John LeCarre's The Spy Who Came In From The Cold, the novel

Back in April, I posted some commentary on the film version of Le Carre's The Spy Who Came In From The Cold. At the end, I wondered if I would have given the film the maximum rating of Five Stars if I had read the book first. I've come to the conclusion that if I'm to rate a film fairly, as a film that is, I should probably see it before I read the novel. If I read the book first, in most cases I'm unhappy with the film, which I agree, is unfair to the film.
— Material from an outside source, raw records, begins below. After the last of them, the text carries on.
First-principles data

Within rVV10, orthorhombic SrPbPBr [Pmm2] is found to have a calculated band gap of 0.2 eV.
monoclinic CrPtPdNi [P2/m] was studied in LAK, where its calculated band gap equals 0.0 eV.
trigonal Ti₃Nb₃CN₅ [P3m1] was studied in r2SCAN meta-GGA, where its calculated band gap equals 0.0 eV.
tetragonal Ti₂TaSn [P4₂/mmc] (biaxially strained by +2% in the (001) plane, cell otherwise fixed) was studied in DFT (PBEsol), where its calculated band gap equals 0.0 eV.
Within B3LYP, monoclinic CI₄ [C2/c] is found to have a calculated band gap of 2.3 eV.
Within B3PW91, trigonal InAl₂P₂As [P3m1] is found to have a calculated band gap of 1.9 eV.
delta-AuSn was studied in r2SCAN+SOC, where its calculated band gap equals 0.0 eV. As measured, AuSn (P63/mmc) has a band gap of 0 eV (B8_1, a metal, no gap).
Within r2SCAN meta-GGA, CsMg4SbAs2 [P4/mmm] (+2% biaxial strain in the (100) plane) is found to have a calculated band gap of 1.3 eV.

I have now finished Le Carre's novel, and while I don't know what I would have done if I had read it first, I will say that the Five Star rating for the movie still holds. Changes were made, as is necessary in many cases when going from the printed page to film, and in others, I had to wonder why; but overall I would rate the film as being very close to the book in all the important areas: plot, tone, characterizations.

The film's plot followed the novel quite closely with only a few changes and none that caught my attention sufficiently to make it very noticeable. The tone was the same: tense, bleak, and dark. Burton captured Le Carre's Alec Leamas perfectly: cynical, weary, resigned. Graham Greene's architect, Querry, in his A Burnt-Out Case would have found Leamas very compatible.

The only quibble I had, and it's one that I mentioned in the commentary on the film, was that of the characterization of George Smiley. Smiley's role, while minor in the book, was diminished somewhat, which really wasn't that much of a problem. What stood out most was the disparity between the way Smiley was played in the film and Le Carre's depiction of him in this book and also in the five "Smiley" novels, three of which were also transferred to film, with Alec Guinness in the role.

Both conveyed Le Carre's theme which parallels the following rather cynical cliche: "I can protect myself from my enemies, but only God can save me from my friends."

Overall rating: read the book and see the film. Both are great and well worth the time spent.